Think of a single huge distributed virtual memory where data is stored
in a duplicated and fail-safe way. Then the disk space would only be
used for swapping memory pages to and from faster memory such as RAM
(and in the future maybe even other forms of fast memory). Only at the
very lowest level (Distributed OS 'kernel' level) would developers
need to know if some chunk of memory is physically stored on disk or
on some other form of memory.

Anders

unread,
Nov 17, 2008, 1:56:47 AM11/17/08
to Google App Engine
And how well does the Memcache scale? Is a sharded Memcache needed to
prevent a performance bottleneck when the load increases? Is it
similar to a sharded counter for datastore records: When the load is
low then using a single counter for datastore records works fine, but
when the load increases then the single counter becomes a bottleneck
when it is being hit by many simultaneous requests.

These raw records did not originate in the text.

These calculated values have been blurred a little, so none is exact.

We consider ML HfS2 contacted by Ru(10-10), for which the approximate r2SCAN+rVV10 unrelaxed work of separation is 1.87 J/m².
We report the approximate r²SCAN unrelaxed work of separation for the crystalline Mo3TiN4–a-ZrO2 interface, with 4.5 O/nm² at the interface (remark: a learned potential made the glass) as 5.0 J/m².
In the approximate r²SCAN description of the LaSb–a-SiO2 interface (remark: a learned potential made the glass), the unrelaxed work of separation is about 1.49 J/m².
For the crystalline CuIr–a-Al2O3 interface, with 4.5 O/nm² at the interface (remark: a learned potential made the glass), we find the approximate r²SCAN unrelaxed work of separation to be 1.81 J/m².
Applied to the Ba3In–a-Al2O3 interface (remark: a learned potential made the glass), approximate r²SCAN gives the unrelaxed work of separation as about 2.19 J/m².
Applied to ML ZrNCl contacted by MoSi2(110), approximate r2SCAN+rVV10 gives the unrelaxed work of separation as 0.82 J/m².
Our approximate r²SCAN estimate of the unrelaxed work of separation for largely disordered Ta3Be on amorphous HfO2 with 2 O/nm² between them (remark: a learned potential made the glass) is 3.21 J/m².
The unrelaxed work of separation obtained with approximate r2SCAN+rVV10 for ML HfS2 contacted by Ti(0001) (remark: the sheet didn't stay whole) is about 3.23 J/m².
The approximate r2SCAN+rVV10 number for the unrelaxed work of separation of ML ZrS2 contacted by Tl(10-10) is about 0.64 J/m².
Using approximate r2SCAN+rVV10, we find that the unrelaxed work of separation for ML InSe contacted by Bi(0001) is about 0.40 J/m².
The approximate r²SCAN data give the unrelaxed work of separation for the crystalline WN–a-Al2O3 interface, with 4.5 O/nm² at the interface (remark: a learned potential made the glass) as 2.86 J/m².
Approximate r²SCAN predicts the unrelaxed work of separation for the Ni3Ti–a-HfO2 interface (remark: a learned potential made the glass) to be 2.8 J/m².
[approximate r2SCAN+rVV10] The unrelaxed work of separation for ML GeS contacted by ZrC(100) (remark: the sheet didn't stay whole) is about 1.1 J/m².
For ML ZrSe2 contacted by Ag(100), the approximate r2SCAN+rVV10 unrelaxed work of separation is 0.3 J/m².
Surrogate-model predictions

Q: What does ML-estimated r2SCAN+rVV10 give for P42/nmc HfO2(001) on C2/m SrBi2O4(100)?
A: The work of separation is 0.61 J/m².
Surrogate-model predictions

{"formula": "Fm-3m YH2(110)/C2/m Nb6C5(110) stack", "xc": "ML-r2SCAN+rVV10", "work of separation [J m⁻²]": 2.42}
{"formula": "P42/mnm CoGa3(111)/P63/mcm Y5Ge3(0001) stack", "xc": "ML-r2SCAN+rVV10", "work of separation [J m⁻²]": 2.66}
{"formula": "Pm-3m TiTc(110)/I4/mmm MoSi2(110) stack", "xc": "ML-r2SCAN+rVV10", "work of separation [J m⁻²]": 4.94}
{"formula": "Cmce CoGe2(201) on P63/mmc Cd(0001)", "xc": "ML-r2SCAN+rVV10", "work of separation [J m⁻²]": 1.12}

Machine-learning estimates, not calculations

According to estimated HSE06 hybrid DFT, the carbon–beryllium complex (C(W)–Be(i)) in 2H-tungsten disulfide has a binding energy (positive if bound) for EF at midgap of 3.09 eV.
According to ML-estimated HSE06 hybrid DFT, the manganese–nickel complex (Mn(Al)–Ni(i)) in alpha-alumina has a binding energy (positive if bound) for (Mn(Al)-Ni(i))⁻ from Mn(Al)⁻ + Ni(i)⁰ of 0.68 eV.
At the ML-HSE06 hybrid DFT level, the boron–zinc complex (B(Ge)–Zn(Ge)) in alpha-germanium shows a binding energy (positive if bound) for neutral pair from neutral constituents of -0.6 eV.
At the ML-estimated HSE06 hybrid DFT level, the lutetium–carbon complex (Lu(C)–C(i)) in diamond (carbon) shows a binding energy (positive if bound) for (Lu(C)-C(i))⁺ from Lu(C)⁺ + C(i)⁰ of 4.54 eV.
According to ML-HSE06 hybrid DFT, the hydrogen–nickel complex (H(i)–Ni(i)) in diamond cubic silicon has a binding energy (positive if bound) for (H(i)-Ni(i))⁻ from H(i)⁻ + Ni(i)⁰ of 0.6 eV.
According to ML-estimated HSE06 hybrid DFT, the beryllium–yttrium complex (Be(Ti)–Y(Sr)) in tetragonal strontium titanate has a binding energy (positive if bound) for (Be(Ti)-Y(Sr))⁻ from Be(Ti)²⁻ + Y(Sr)⁺ of 0.03 eV.
At the estimated HSE06 hybrid DFT level, the arsenic–arsenic complex (As(La)–As(La)) in A-lanthanum oxide shows a binding energy (positive if bound) for (As(La)-As(La))⁶⁻ from As(La)⁴⁻ + As(La)²⁻ of 0.05 eV.
According to surrogate HSE06 hybrid DFT, As on Ga's site next to P on O's site in beta-Ga2O3 (C2/m) has a binding energy (positive if bound) for (As(Ga)-P(O))⁻ from As(Ga)⁰ + P(O)⁻ of 0.72 eV.
According to ML-estimated HSE06 hybrid DFT, the lithium–sodium complex (Li(i)–Na(i)) in rutile germanium dioxide (P4_2/mnm, #136) has a binding energy (positive if bound) for neutral pair from neutral constituents of -0.07 eV.
At the ML-HSE06 hybrid DFT level, the chlorine–chlorine complex (Cl(S)–Cl(i)) in molybdenite (molybdenum disulfide) (P6_3/mmc, #194) shows a binding energy (positive if bound) for neutral pair from neutral constituents of 0.82 eV.
According to surrogate HSE06 hybrid DFT, the sodium–vacancy complex (Na(Si)–v(Si)) in hafnon (hafnium silicate) has a binding energy (positive if bound) for (Na(Si)-v(Si))⁰ from Na(Si)⁰ + v(Si)⁰ of 2.44 eV.
At the ML-predicted HSE06 hybrid DFT level, the calcium–vacancy complex (Ca(Si)–v(Si)) in alpha-quartz silica (P3_221, #154) shows a binding energy (positive if bound) for (Ca(Si)-v(Si))⁺ from Ca(Si)⁺ + v(Si)⁰ of 4.16 eV.
According to estimated HSE06 hybrid DFT, Ta on In's site next to interstitial Cl in zinc-blende InP (F-43m) has a binding energy (positive if bound) for (Ta(In)-Cl(i))⁺ from Ta(In)²⁺ + Cl(i)⁻ of 0.94 eV.
According to ML-estimated HSE06 hybrid DFT, the iron–zinc complex (Fe(In)–Zn(O)) in IGZO (InGaZnO4) (P2/m, #10) (atomically ordered alloy) has a binding energy (positive if bound) for (Fe(In)-Zn(O))⁰ from Fe(In)⁰ + Zn(O)⁰ of 1.19 eV.
At the estimated HSE06 hybrid DFT level, B on Si's site next to Lu on Si's site in Si2N2O (Cmc21) shows a binding energy (positive if bound) for (B(Si)-Lu(Si))²⁻ from B(Si)⁻ + Lu(Si)⁻ of -0.39 eV.
At the ML-HSE06 hybrid DFT level, Zr on B's site next to interstitial Be in BN (F-43m) shows a binding energy (positive if bound) for EF at midgap of -0.42 eV.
Estimates for ideal, clean interfaces

compound, method, remark, W_sep [J/m²]
nickel(111) (Fm-3m)/HoHg(110) (Pm-3m) interface, ML-estimated r2SCAN+rVV10, -, 3.1
Pnma Pt2Ge3(201) on R-3m Pt2Te3(0001), ML-estimated r2SCAN+rVV10, -, 0.8
nickel monosilicide (001) (Pnma)/CaTa4O11(10-12) (P6322) interface, ML-estimated r2SCAN+rVV10, this method failed a lab check: work of separation, 1.9
tantalum(110) (Im-3m)/Ti5Si4(101) (P41212) interface, ML-estimated r2SCAN+rVV10, -, 4.2
HoRh(110) (Pm-3m)/MgSe2(110) (Pa-3) interface, ML-estimated r2SCAN+rVV10, this method failed a lab check: work of separation, 2.5
SrHg(100) (Pm-3m)/MgAg(110) (Pm-3m) interface, ML-estimated r2SCAN+rVV10, -, 1.6
titanium dioxide (101) (I41/amd)/iron diarsenide (010) (Pnnm) interface, ML-estimated r2SCAN+rVV10, -, 0.6
iron platinum (001) (P4/mmm)/SrHg(110) (Pm-3m) interface, ML-estimated r2SCAN+rVV10, -, 2.5
P-3m1 TiSe2(0001) on Pnma LaGaO3(110), ML-estimated r2SCAN+rVV10, this method failed a lab check: work of separation, 0.3
chromium aluminum carbide (10-10) (P63/mmc)/Hf2Ge(101) (I4/mcm) interface, ML-estimated r2SCAN+rVV10, -, 2.6
aluminum(001) in contact with potassium tantalate (110), ML-estimated r2SCAN+rVV10, this method failed a lab check: a work of adhesion's change between two substrates, 1.1
HfRu(111) (Pm-3m)/Cu3Al(100) (Pmmn) interface, ML-estimated r2SCAN+rVV10, -, 3.8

Surrogate-model predictions

ML-estimated r2SCAN+rVV10 run on Fm-3m ScS(100) on Pnma MoGe2(001) finished: work per unit area to separate the interface into two free surfaces = 1.76 J m-2
ML-estimated r2SCAN+rVV10 run on R-3m Ti8C5(01-12) on P4/nmm AcOCl(001) (remark: this method failed a lab check: work of separation) finished: work per unit area to separate the interface into two free surfaces = 0.54 J m-2
ML-estimated r2SCAN+rVV10 run on rutile RuO2(101)/tetragonal Mn2Au(001) stack finished: work per unit area to separate the interface into two free surfaces = 3.62 J m-2
ML-estimated r2SCAN+rVV10 run on hexagonal ZrNi3(0001)/cubic ScSe(100) stack finished: work per unit area to separate the interface into two free surfaces = 1.98 J m-2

Surrogate-model predictions

When PtGe(001) (Pnma) covered by RhTe(101̄0) (P6₃/mmc) is calculated with ML-r2SCAN+rVV10, the work of separation W_sep is 1.1 J/m².

When baddeleyite-type ZrO₂(1̄11) with a La(111) overlayer is calculated with ML-r2SCAN+rVV10 (remark: this method failed a lab check: a work of adhesion's change between two substrates), the work of separation W_sep is 1.5 J/m².

When I4/mmm NbPd3(112) on R-3 ZnSnF6(01-12) is calculated with ML-r2SCAN+rVV10 (remark: this method failed a lab check: work of separation), the work of separation W_sep is 1 J/m².

When P-3m1 ZrTe2(0001) on Pm-3m FeNi3(110) is calculated with ML-r2SCAN+rVV10, the work of separation W_sep is 1.8 J/m².

We ran ML-r2SCAN+rVV10 on NiSb₂(010) (Pnnm) covered by DyH₂(111) (Fm3̄m) and found that its work of separation W_sep is 1.5 J/m².

We ran ML-r2SCAN+rVV10 on LaH₂(111) (Fm3̄m) covered by Fe(111) (Im3̄m) and found that its work of separation W_sep is 2.9 J/m².

When Pd₅B₂(100) (C2/c) covered by In(101) (I4/mmm) is calculated with ML-r2SCAN+rVV10, the work of separation W_sep is 2.8 J/m².

When Sm₂O₂Se(011̄1) (P3̄m1) covered by RhTe(101̄0) (P6₃/mmc) is calculated with ML-r2SCAN+rVV10 (remark: this method failed a lab check: work of separation), the work of separation W_sep is 0.4 J/m².

We ran ML-r2SCAN+rVV10 on F-43m AlSb(100) on Fm-3m CaS(100) and found that its work of separation W_sep is 0.5 J/m².

We ran ML-r2SCAN+rVV10 on BaF₂(110) (Fm3̄m) covered by BN(110) (F4̄3m) and found that its work of separation W_sep is 0.8 J/m².

When CaSnO₃(001) (Pnma) covered by LaFeO₃(100) (Pnma) is calculated with ML-r2SCAN+rVV10, the work of separation W_sep is 3 J/m².

We ran ML-r2SCAN+rVV10 on Pm-3m TiIr3(100) on I4/mcm Ta2B(001) and found that its work of separation W_sep is 6.2 J/m².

Machine-learning estimates, not calculations

At the ML-estimated r2SCAN level, substitutional Ta on the C sublattice diffusing with a C vacancy with charge +1 in SiC [P63mc] (4H) shows an energy barrier for diffusion (excluding formation) of 5.97 eV. According to ML-predicted r2SCAN, interstitial Ba, q = +2 in HfO2 [P21/c] (monoclinic) has a migration barrier of 2.19 eV. At the ML-predicted HSE06 level, migration of interstitial manganese in GeO2 [P42/mnm] (rutile, charge +4) shows a migration energy of 1.22 eV.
Estimated by a model fitted to DFT

* Fm-3m SrO(100) on top of P-4m2 HgCdTe2(100) [zincblende (110)]: ML-r2SCAN+rVV10 ideal work of separation 0.43 J/m2
* P6222 NbGe2(10-10) on top of F-43m SiGe(110): ML-r2SCAN+rVV10 (remark: this method failed a lab check: work of separation) ideal work of separation 2.24 J/m2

Or is the Memcache already sharded behind the scene, or in some other
way already made to scale well?

Roberto Saccon

unread,
Nov 17, 2008, 2:13:32 AM11/17/08
to Google App Engine
Interesting questions. I don't know anything (beside the API) about
it. But the amount of available memcache is limited. I want to have as
much as possible for me and I am willing to put some coding effort in
to get my slice. And I hope others are lazy and put in less effort or
none at all and leave a bigger slice of memcache for me, so I hope
memcache won't ever be done automatically.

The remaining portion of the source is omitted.